In April 1996, two purported class action complaints, WOODWARD, ET AL V. BRADLEY, ET AL and CURLEY, ET AL V. MARINARO, ET AL, were filed in the United States District Court for the Northern District of California, and a third purported class action complaint, MAIZEL, ET AL V. MARINARO, ET AL, was filed in the Superior Court of the State of California for the County of Santa Clara. In May 1996, a fourth purported class action complaint, CLEVELAND, ET AL V. MARINARO, ET AL, was filed in the United States District Court for the Northern District of California. The plaintiffs in the MAIZEL, CURLEY and CLEVELAND actions claimed to be suing on behalf of a class of persons who purchased the Company's Common Stock during the period February 2, 1995 to March 21, 1996; the plaintiffs in the WOODWARD action claimed to be suing on behalf of a class of persons who purchased the Company's Common Stock during the period February 1, 1996 to March 21, 1996. Certain named current and former officers and a director of the Company were named as defendants in the actions. The MAIZEL complaint also named as defendants Morgan Stanley & Co. and Stephen Milunovich, an employee of Morgan Stanley & Co. The complaints alleged, among other things, that the Company issued false and misleading statements to the public about the Company's financial performance and prospects, in violation of California and federal securities laws. The complaint in the MAIZEL action alleged that the officer and director defendants sold or otherwise disposed of the Company's Common Stock in violation of California securities laws.
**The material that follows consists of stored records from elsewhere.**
Calculated properties

## TiNi2Al5 [I4/mmm], (100) surface, 7.8 Å film
r²SCAN+rVV10 results
DOS within ~0.2 eV of E_F: 0.501 states/eV per atom

## Sc3Si [Pnma], (010) surface, 12.6 Å film
HSE06 results
DOS within ~0.2 eV of E_F: 0.737 states/eV per atom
Task: estimate the HSEsol result for a sheet of Ga2TeSe (remark: doubtful).
Answer: ionization energy 5.88 eV

Q: What does HSE06 give for a sheet of CrCoS2Br2 (+2% uniaxial strain along the shortest lattice vector)?
A: The ionization energy is 6.64 eV.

{"compound": "beta-silicon carbide", "system": "Ni_C, neutral", "method": "GGA-PBEsol", "remark": "from a small supercell, whose images affect the defect strongly; the force constants are rough", "k_stretch(Ni–Si) for the 2 nearest Si atoms [eV/Å²]": 15.4, "Ni–Si bond-stretching force constant k (3rd–4th closest Si atoms) [eV/Å²]": 11.5}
DFT results

Formula, Symmetry, Case, Theory, Remark, CBM effective mass [m_e]
Sn2GeSiO8, Cmmm, uniaxial strain ∥ [010]: -0.75%, DFT (PBEsol), doubtful: the differences between the cells may be largely numerical noise or rounding, 0.23
Ba3HfTi2O9, P4/mmm, -, r2SCAN meta-GGA, -, 0.69
AlGaP2Se8, C2, -, DFT (PBEsol), -, 0.57
RbGeI3, P21/m, -, DFT (PBEsol), -, 0.49
MgZn2O3, C2/m, uniaxial strain ∥ [100]: +0.8%, DFT (PBEsol), -, 0.23
perovskite MgGeO3, -, uniaxial strain ∥ [001]: +3%, mBJ, -, 0.46
ordered Ga0.5Al1.5O3, Cm, biaxially strained by -0.75% in the (001) plane, DFT (PBEsol), -, 0.35
Sc2InB2N5, R-3m, -, DFT (PBEsol), -, 0.36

Simulation summary

| Formula | Symmetry | Functional | Remark | Computed band gap [eV] |
|---|---|---|---|---|
| TmBi2O4Cl | No. 123 | GW (G₀W₀@r2SCAN) | 4f levels left out | 3.0 |
| BaSn2O3 | C2/m | HSE06 | - | 0.7 |
| C12H4F6 | No. 15 | HSE06 | - | 4.8 |
| BaCa2F7 | No. 12 | HSE06 | - | 1.4 |
| SrPdAg4 | F-43m | r²SCAN | - | 0.0 |
| CoU2O6 | No. 150 | HSE06 | - | 3.6 |
| C14H15ClN4O | P-1 | HSE06 | - | 4.0 |
| Y2Nb2C3 | No. 12 | r²SCAN | - | 0.0 |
Task: estimate the r2SCAN+SOC result for a neutral In vacancy defect (Vac_In) (site 4 of 4) in In4N3P (P3m1, trigonal) (32-atom cell).
Answer: density of states within about 0.4 eV of the Fermi level 0.251 states/eV per atom

Q: What does r2SCAN+rVV10 give for a neutral C interstitial in VCr3 (Cmcm) (32-atom cell)?
A: The density of states within about 0.4 eV of the Fermi level is 0.584 states/eV per atom.

Task: estimate the DFT-r2SCAN result for a neutral Ta vacancy defect (Vac_Ta) (site 1 of 4) in Ta5MoN6 (P-6, hexagonal) (36-atom cell).
Answer: density of states within about 0.4 eV of the Fermi level 0.186 states/eV per atom

Task: estimate the DFT-r2SCAN result for Ag4CuNiAl2Te8 (C2).
Answer: density of states within about 0.4 eV of the Fermi level 0.577 states/eV per atom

Crystal & Symmetry & Theory & Result \\
\hline
BrCl$_{6}$ & P622 & r²SCAN+rVV10 & Cl EFG V$_{zz}$ 52.91 10²¹ V/m²; EFG asymmetry parameter η at Cl 0.11; NQR frequency ν(³⁵Cl) 52.36 MHz; ³⁵Cl quadrupolar coupling constant C$_{Q}$ 104.53 MHz \\
Sn$_{2}$In$_{4}$MgCa & P4/mmm & r²SCAN & density ρ 6.21 g/cm3; energy above the convex hull of competing phases 65 meV atom⁻¹; cohesive energy per atom 2.70 eV/atom; electronic DOS g(E$_{F}$) 0.41 per eV per atom \\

Simulation summary

crystal & symmetry & case & functional & remark & electron effective mass [m₀] \\
\hline
tetragonal B$_4$P$_3$Sb & I$\bar{4}$2m, No. 121 & - & DFT-HSE06 & - & 0.30 \\
trigonal SbTeBr & P3m1, No. 156 & two-dimensional crystal, number of layers: 1 & r2SCAN+D3(BJ) & - & 0.16 \\
Cs2Rb2TeSe & Imma & - & DFT-r2SCAN & - & 0.33 \\
Al4As2GaInP4 & Cm & - & MVS & doubtful & 0.33 \\
monoclinic MgBrAt & C2/m, No. 12 & two-dimensional crystal, number of layers: 1 & r2SCAN+D3(BJ) & - & 0.27 \\
monoclinic Cd$_4$MgSe$_5$ & Cm, No. 8 & - & DFT-PBEsol & - & 0.08 \\
orthorhombic In$_3$P$_2$As & Pmn2$_1$, No. 31 & - & DFT-r2SCAN & - & 0.05 \\
YBiSb4O8BrCl & I4mm & - & DFT-r2SCAN & - & 0.28 \\
monoclinic AuAgK$_2$S$_2$ & C2/m, No. 12 & - & DFT-r2SCAN & - & 0.42 \\
monoclinic Mo$_5$S$_3$Se$_7$ & Cm, No. 8 & two-dimensional crystal, 2 layers thick & rVV10 & - & 0.56 \\
tetragonal SnMgRb$_2$Te$_4$ & I$\bar{4}$2m, No. 121 & - & SCAN & - & 0.44 \\
tetragonal PbCl$_2$F & I4/mmm, No. 139 & - & DFT-r2SCAN & - & 0.28 \\
Ga2Te4Se & C2/m & - & rVV10 & doubtful: the gap is so narrow that the bands may be inverted & 0.28 \\
MgZn2Sn5O8 & Pmm2 & - & rVV10 & doubtful & 0.70 \\
triclinic Au$_3$AgC$_4$N$_4$S$_4$ & P1, No. 1 & - & DFT-PBEsol & - & 0.51 \\
monoclinic Ga$_5$N$_3$As$_2$ & C2, No. 5 & - & DFT-PBEsol & - & 0.06 \\
monoclinic Al$_4$CdAs$_2$P$_2$S & Pm, No. 6 & - & r2SCAN+D4 & - & 0.33 \\
orthorhombic BiSbSe$_3$ & Pmn2$_1$, No. 31 & two-dimensional crystal, 3 layers thick & DFT (LDA) & doubtful & 0.25 \\
PtBr3 & C2/c & - & DFT-PBEsol & - & 0.46 \\
monoclinic Sn$_4$HfS$_9$Se & Cm, No. 8 & two-dimensional crystal, number of layers: 1 & HSEsol & - & 0.76 \\
monoclinic Ga$_5$In$_3$Se$_4$S$_4$ & Pm, No. 6 & - & HISS & - & 0.26 \\
tetragonal strontium thioaluminate & I422, No. 97 & - & DFT (LDA) & - & 0.51 \\
tetragonal CaCs$_2$I$_2$Cl$_2$ & I4/mmm, No. 139 & - & WC & doubtful & 0.58 \\
monoclinic AgAsO$_3$ & C2/m, No. 12 & - & DFT-HSE06 & - & 0.30 \\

Calculated properties

DFT-r2SCAN gives h-BN-type MgO an elastic constant C11 of 195 GPa, an elastic constant C12 of 131 GPa, an elastic constant C13 of 78.8 GPa, an elastic constant C33 of 274 GPa and an elastic constant C44 of 122 GPa.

The original complaint alleges that the company and certain of its officers and directors made, and failed to correct, materially false statements regarding the company's net income, revenue and assets. In particular, the complaint alleges that the company recognized revenue related to sales of certain software products in violation of generally accepted accounting principles. The complaint alleges that the company improperly recognized revenue from these sales in spite of certain documentation within its possession or control pertaining to large fourth quarter 1995 product returns. This course of conduct allegedly allowed the company's vice-chairman of the board of directors to sell stock at artificially inflated prices. After this information was disclosed to the market, the company's stock price allegedly fell 26%.